Niels Sandø Pedersen, Head of Unit, Sundhedsstyrelsen
Niels Sandø

April 22, 2024 - The Danish Health Authority, together with Danish Gymnasiums and Danish Vocational Schools and Gymnasiums - Leaders, are issuing an appeal to the country's gymnasiums and vocational schools to create a healthier and more inclusive party culture.


It is possible to change the party culture so that alcohol plays a lesser role when teenagers start secondary education and during general festivities and events at the school. This is the message in a joint letter from the Danish Health Authority, Danish Gymnasiums, and DEG-Leaders (Danish Vocational Schools and Gymnasiums) to the country’s secondary educational institutions.

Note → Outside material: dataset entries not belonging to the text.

Relaxed structures: Ga5P3As2

In Ga5P3As2, every Ga atom was replaced by Al or In. Each began in the structure of Ga5P3As2, and the atoms and the lattice relaxed within its symmetry.

Ga5P3As2 (C2), relaxed in AM05 (VASP):
{"group": "C2", "cell": {"a": 12.358, "b": 5.529, "c": 8.738, "beta": 134.97}, "sites": [["As", "4c", 0.2, 0.95, 0.1018], ["Ga", "2a", 0, 0.2164, 0], ["Ga", "4c", 0.0929, 0.6998, 0.7907], ["Ga", "4c", 0.1975, 0.1921, 0.5929], ["P", "2b", 0, 0.9498, 0.5], ["P", "4c", 0.1021, 0.45, 0.3037]]}

Ga5P3As2 (C2), relaxed in LDA (CP2K):
{"group": "C2", "cell": {"a": 12.267, "b": 5.488, "c": 8.675, "beta": 134.97}, "sites": [["As", "4c", 0.2, 0.9501, 0.1017], ["Ga", "2a", 0, 0.2164, 0], ["Ga", "4c", 0.0929, 0.6998, 0.7908], ["Ga", "4c", 0.1975, 0.1921, 0.593], ["P", "2b", 0, 0.9498, 0.5], ["P", "4c", 0.1021, 0.4499, 0.3038]]}

Al5P3As2 (C2), relaxed in AM05 (VASP):
{"group": "C2", "cell": {"a": 12.424, "b": 5.559, "c": 8.786, "beta": 134.98}, "sites": [["Al", "2a", 0, 0.2152, 0], ["Al", "4c", 0.0933, 0.6999, 0.7912], ["Al", "4c", 0.1976, 0.1927, 0.5933], ["As", "4c", 0.2001, 0.9499, 0.1018], ["P", "2b", 0, 0.9501, 0.5], ["P", "4c", 0.1021, 0.45, 0.3036]]}

Al5P3As2 (C2), relaxed in LDA (CP2K):
{"group": "C2", "cell": {"a": 12.313, "b": 5.509, "c": 8.707, "beta": 134.97}, "sites": [["Al", "2a", 0, 0.2147, 0], ["Al", "4c", 0.0935, 0.6998, 0.7916], ["Al", "4c", 0.1977, 0.193, 0.5936], ["As", "4c", 0.2001, 0.95, 0.1017], ["P", "2b", 0, 0.9499, 0.5], ["P", "4c", 0.1021, 0.4499, 0.3036]]}

In5P3As2 (C2), relaxed in AM05 (VASP):
{"group": "C2", "cell": {"a": 13.349, "b": 5.972, "c": 9.44, "beta": 134.97}, "sites": [["As", "4c", 0.2, 0.9499, 0.1017], ["In", "2a", 0, 0.2146, 0], ["In", "4c", 0.0938, 0.6998, 0.792], ["In", "4c", 0.1977, 0.193, 0.5938], ["P", "2b", 0, 0.95, 0.5], ["P", "4c", 0.1019, 0.45, 0.3034]]}

In5P3As2 (C2), relaxed in LDA (CP2K):
{"group": "C2", "cell": {"a": 13.235, "b": 5.92, "c": 9.359, "beta": 134.97}, "sites": [["As", "4c", 0.2, 0.9499, 0.1017], ["In", "2a", 0, 0.2145, 0], ["In", "4c", 0.0939, 0.6998, 0.7922], ["In", "4c", 0.1978, 0.1931, 0.5939], ["P", "2b", 0, 0.9499, 0.5], ["P", "4c", 0.1019, 0.45, 0.3035]]}

Al5P3As2 (C2), held on the lattice of Ga5P3As2, relaxed in AM05 (VASP):
{"group": "C2", "cell": {"a": 12.358, "b": 5.529, "c": 8.738, "beta": 134.97}, "sites": [["Al", "2a", 0, 0.2153, 0], ["Al", "4c", 0.0933, 0.6999, 0.7913], ["Al", "4c", 0.1976, 0.1926, 0.5933], ["As", "4c", 0.2, 0.9499, 0.1018], ["P", "2b", 0, 0.9502, 0.5], ["P", "4c", 0.1021, 0.45, 0.3037]]}

Al5P3As2 (C2), held on the lattice of Ga5P3As2, relaxed in LDA (CP2K):
{"group": "C2", "cell": {"a": 12.267, "b": 5.488, "c": 8.675, "beta": 134.97}, "sites": [["Al", "2a", 0, 0.2147, 0], ["Al", "4c", 0.0935, 0.6998, 0.7916], ["Al", "4c", 0.1977, 0.1929, 0.5936], ["As", "4c", 0.2, 0.95, 0.1017], ["P", "2b", 0, 0.9499, 0.5], ["P", "4c", 0.1021, 0.45, 0.3036]]}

"New figures from the Tryg Foundation show that six out of ten young people find it difficult to be part of the social community at a secondary education institution if they do not drink. Fortunately, many secondary education institutions have taken more responsibility in recent years to ensure a healthier and more inclusive alcohol culture, but we need more to join. For the sake of the youth," says unit chief Niels Sandø, who continues:


"Danish youth drink a lot of alcohol and they start drinking early. We know that alcohol is harmful to children and young people, and that it can affect their learning. Many young people experience that parties and social gatherings, where alcohol plays a major role, exclude them from the community. Therefore, it is important that we change the current party culture, which focuses on getting drunk, and instead have a culture that focuses on the social aspect and can include all students. And here, secondary educational institutions, together with the parents, play a key role in setting the boundaries," says unit chief Niels Sandø.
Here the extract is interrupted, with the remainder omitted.